Over the weekend, Al Sharpton spit some hot fire at the organized faiths that worked to pass California's anti-gay initiative, Proposition 8, castigating them for going to the mat to overturn gay marriage in the Golden State while turning a blind eye to the needs of their communities. "There is something immoral and sick about using all of that power to not end brutality and poverty, but to break into people's bedrooms and claim that God sent you," Sharpton said bluntly. He made the remarks as the keynote speaker of the Human Rights Ecumenical Service, which took place Sunday at the Tabernacle Baptist Church in Atlanta.
"It amazes me," he said, "when I looked at California and saw churches that had nothing to say about police brutality, nothing to say when a young black boy was shot while he was wearing police handcuffs, nothing to say when they overturned affirmative action, nothing to say when people were being [relegated] into poverty, yet they were organizing and mobilizing to stop consenting adults from choosing their life partners."
"I am tired," he went on, "of seeing ministers who will preach homophobia by day, and then after they're preaching, when the lights are off they go cruising for trade...We know you're not preaching the Bible, because if you were preaching the Bible we would have heard from you.
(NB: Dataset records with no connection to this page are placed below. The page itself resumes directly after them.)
First-principles data

Formula	System	Method	Remark	Result
gas-phase reaction ZrI3 → ZrI2 + I	-	a collision-limit estimate on r2SCAN-D4//PBE0-D3(BJ)	not checked against measurements; a ground state's spin is unsure	log10 of an upper bound on the high-pressure rate constant in s⁻¹ (200 °C) -22.7; log10 of an upper bound on the high-pressure rate constant in s⁻¹ (300 °C) -15.8; log10 of an upper bound on the high-pressure rate constant in s⁻¹ (400 °C) -10.9
gas-phase reaction ReCp(CO)2(OH2) → ReCp(CO)(OH2) + CO	-	a collision-limit estimate on CCSD(T)//PBE0-D3(BJ)	not checked against measurements	log10 of an upper bound on the high-pressure rate constant in s⁻¹ (200 °C) -8.3; log10 of an upper bound on the high-pressure rate constant in s⁻¹ (300 °C) -3.6; log10 of an upper bound on the high-pressure rate constant in s⁻¹ (400 °C) -0.3
the gas-phase reaction Cu(nacnac)2 → Cu(nacnac) + nacnac	nacnac: N,N'-dimethyl-2,4-pentanediiminato	a collision-limit estimate on ωB97M(2)//PBE0-D3(BJ)	not checked against measurements	log10 of an upper bound on the high-pressure rate constant in s⁻¹ (200 °C) -4.2; log10 of an upper bound on the high-pressure rate constant in s⁻¹ (300 °C) 0.3; log10 of an upper bound on the high-pressure rate constant in s⁻¹ (400 °C) 3.4
the gas-phase reaction Ag(OH) → Ag + OH	-	a collision-limit estimate on ωB97M(2)//PBE0-D3(BJ)	not checked against measurements	log10 of an upper bound on the high-pressure rate constant in s⁻¹ (200 °C) -10.9; log10 of an upper bound on the high-pressure rate constant in s⁻¹ (300 °C) -6.4; log10 of an upper bound on the high-pressure rate constant in s⁻¹ (400 °C) -3.1
gas-phase reaction Hf(OMe)4(py) → Hf(OMe)4 + pyridine	py: pyridine	a collision-limit estimate on PBE0-D3(BJ)	not checked against measurements	log10 of an upper bound on the high-pressure rate constant in s⁻¹ (200 °C) 11.6; log10 of an upper bound on the high-pressure rate constant in s⁻¹ (300 °C) 12.7
the gas-phase reaction Zr(OMe)4(PMe3) → Zr(OMe)4 + PMe3	-	a collision-limit estimate on ωB97M-V//PBE0-D3(BJ)	not checked against measurements; at the collision or kT/h limit	log10 of an upper bound on the high-pressure rate constant in s⁻¹ (300 °C) 13.1
gas-phase reaction SnH3(NiPr2) → SnH3 + NiPr2	-	a collision-limit estimate on r2SCAN-D4//PBE0-D3(BJ)	not checked against measurements	log10 of an upper bound on the high-pressure rate constant in s⁻¹ (200 °C) -4.8; log10 of an upper bound on the high-pressure rate constant in s⁻¹ (300 °C) -0.7; log10 of an upper bound on the high-pressure rate constant in s⁻¹ (400 °C) 2.2
gas-phase reaction W(NtBu)2(NEt2)2 → W(NtBu)2(NEt2) + NEt2	-	a collision-limit estimate on ωB97M-V//PBE0-D3(BJ)	not checked against measurements	log10 of an upper bound on the high-pressure rate constant in s⁻¹ (200 °C) -17.5; log10 of an upper bound on the high-pressure rate constant in s⁻¹ (300 °C) -10.8; log10 of an upper bound on the high-pressure rate constant in s⁻¹ (400 °C) -6.1
gas-phase reaction GaH3(CO) → GaH3 + CO	-	a collision-limit estimate on ωB97M(2)//PBE0-D3(BJ)	not checked against measurements; at the collision or kT/h limit	log10 of an upper bound on the high-pressure rate constant in s⁻¹ (300 °C) 13.1; log10 of an upper bound on the high-pressure rate constant in s⁻¹ (400 °C) 13.1
gas-phase reaction W(CO)5(NH3) → W(CO)5 + NH3	-	a collision-limit estimate on ωB97M(2)//PBE0-D3(BJ)	not checked against measurements	log10 of an upper bound on the high-pressure rate constant in s⁻¹ (200 °C) 1.8; log10 of an upper bound on the high-pressure rate constant in s⁻¹ (300 °C) 4.6; log10 of an upper bound on the high-pressure rate constant in s⁻¹ (400 °C) 6.5
gas-phase reaction Si(NEtMe)(OMe)3 → Si(OMe)3 + NEtMe	-	a collision-limit estimate on ωB97M-V//PBE0-D3(BJ)	not checked against measurements	log10 of an upper bound on the high-pressure rate constant in s⁻¹ (200 °C) -27.4; log10 of an upper bound on the high-pressure rate constant in s⁻¹ (300 °C) -19.1; log10 of an upper bound on the high-pressure rate constant in s⁻¹ (400 °C) -13.2
gas-phase reaction NbF4 → NbF3 + F	-	a collision-limit estimate on PBE0-D3(BJ)	not checked against measurements; a ground state's spin is unsure	log10 of an upper bound on the high-pressure rate constant in s⁻¹ (200 °C) -42.5; log10 of an upper bound on the high-pressure rate constant in s⁻¹ (300 °C) -32.1; log10 of an upper bound on the high-pressure rate constant in s⁻¹ (400 °C) -24.8
gas-phase reaction [Ag(OtBu)]2 → 2 Ag(OtBu)	-	a collision-limit estimate on CCSD(T)//PBE0-D3(BJ)	not checked against measurements	log10 of an upper bound on the high-pressure rate constant in s⁻¹ (200 °C) -1.6; log10 of an upper bound on the high-pressure rate constant in s⁻¹ (300 °C) 2.1; log10 of an upper bound on the high-pressure rate constant in s⁻¹ (400 °C) 4.7
gas-phase reaction SrCp2 → SrCp + Cp	-	a collision-limit estimate on ωB97M-V//PBE0-D3(BJ)	not checked against measurements	log10 of an upper bound on the high-pressure rate constant in s⁻¹ (200 °C) -23.4; log10 of an upper bound on the high-pressure rate constant in s⁻¹ (300 °C) -16.0; log10 of an upper bound on the high-pressure rate constant in s⁻¹ (400 °C) -10.8
gas-phase reaction TaF4Cl → TaF3Cl + F	-	a collision-limit estimate on PBE0-D3(BJ)	not checked against measurements	log10 of an upper bound on the high-pressure rate constant in s⁻¹ (200 °C) -43.3; log10 of an upper bound on the high-pressure rate constant in s⁻¹ (300 °C) -32.6; log10 of an upper bound on the high-pressure rate constant in s⁻¹ (400 °C) -25.1
the gas-phase reaction InMe2(SH) → InMe2 + SH	-	a collision-limit estimate on r2SCAN-D4//PBE0-D3(BJ)	not checked against measurements	log10 of an upper bound on the high-pressure rate constant in s⁻¹ (200 °C) -18.4; log10 of an upper bound on the high-pressure rate constant in s⁻¹ (300 °C) -12.1; log10 of an upper bound on the high-pressure rate constant in s⁻¹ (400 °C) -7.7
the gas-phase reaction Zr(CF3)(OMe)3 → Zr(OMe)3 + CF3	-	a collision-limit estimate on PBE0-D3(BJ)	not checked against measurements	log10 of an upper bound on the high-pressure rate constant in s⁻¹ (200 °C) -12.8; log10 of an upper bound on the high-pressure rate constant in s⁻¹ (300 °C) -7.1; log10 of an upper bound on the high-pressure rate constant in s⁻¹ (400 °C) -3.1
gas-phase reaction ZrCl3(iPr-amd) → ZrCl3 + iPr-amd	iPr-amd: N,N'-diisopropylacetamidinato	a collision-limit estimate on PBE0-D3(BJ)	not checked against measurements	log10 of an upper bound on the high-pressure rate constant in s⁻¹ (200 °C) -29.9; log10 of an upper bound on the high-pressure rate constant in s⁻¹ (300 °C) -21.2; log10 of an upper bound on the high-pressure rate constant in s⁻¹ (400 °C) -15.1
the gas-phase reaction BF2Cl → BFCl + F	-	a collision-limit estimate on ωB97M-V//PBE0-D3(BJ)	not checked against measurements	log10 of an upper bound on the high-pressure rate constant in s⁻¹ (200 °C) -60.3; log10 of an upper bound on the high-pressure rate constant in s⁻¹ (300 °C) -46.7; log10 of an upper bound on the high-pressure rate constant in s⁻¹ (400 °C) -37.1
the gas-phase reaction HfCl(NMe2)3 → HfCl(NMe2)2 + NMe2	-	a collision-limit estimate on PBE0-D3(BJ)	not checked against measurements	log10 of an upper bound on the high-pressure rate constant in s⁻¹ (200 °C) -22.2; log10 of an upper bound on the high-pressure rate constant in s⁻¹ (300 °C) -14.8; log10 of an upper bound on the high-pressure rate constant in s⁻¹ (400 °C) -9.6
gas-phase reaction [GaF]2 → 2 GaF	-	a collision-limit estimate on CCSD(T)//PBE0-D3(BJ)	not checked against measurements	log10 of an upper bound on the high-pressure rate constant in s⁻¹ (200 °C) 7.0; log10 of an upper bound on the high-pressure rate constant in s⁻¹ (300 °C) 8.6; log10 of an upper bound on the high-pressure rate constant in s⁻¹ (400 °C) 9.7
the gas-phase reaction MoOBr4 → MoOBr3 + Br	-	a collision-limit estimate on PBE0-D3(BJ)	not checked against measurements	log10 of an upper bound on the high-pressure rate constant in s⁻¹ (200 °C) 3.0; log10 of an upper bound on the high-pressure rate constant in s⁻¹ (300 °C) 5.5; log10 of an upper bound on the high-pressure rate constant in s⁻¹ (400 °C) 7.3
the gas-phase reaction CoCl2(thf) → CoCl2 + THF	thf: tetrahydrofuran	a collision-limit estimate on r2SCAN-D4//PBE0-D3(BJ)	not checked against measurements	log10 of an upper bound on the high-pressure rate constant in s⁻¹ (200 °C) 7.5; log10 of an upper bound on the high-pressure rate constant in s⁻¹ (300 °C) 9.2; log10 of an upper bound on the high-pressure rate constant in s⁻¹ (400 °C) 10.4
the gas-phase reaction NiMe2(cod) → NiMe2 + cod	cod: 1,5-cyclooctadiene	a collision-limit estimate on CCSD(T)//PBE0-D3(BJ)	not checked against measurements; a ground state's spin is unsure; a large T1 diagnostic	log10 of an upper bound on the high-pressure rate constant in s⁻¹ (200 °C) -4.2; log10 of an upper bound on the high-pressure rate constant in s⁻¹ (300 °C) 0.2; log10 of an upper bound on the high-pressure rate constant in s⁻¹ (400 °C) 3.2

We would have heard from you when people were starving in California--when they deregulated the economy and crashed Wall Street you had nothing to say. When [accused Ponzi scammer] Madoff made off with the money, you had nothing to say. When Bush took us to war chasing weapons of mass destruction that weren't there you had nothing to say.
The remarks strike a contrast to Sharpton's reaction, back in December, at the news that President-elect Barack Obama has selected Saddleback Church pastor and Prop 8 proponent Rick Warren to participate in this coming week's inaugural. At the time, Sharpton said that the decision was "gracious and courageous."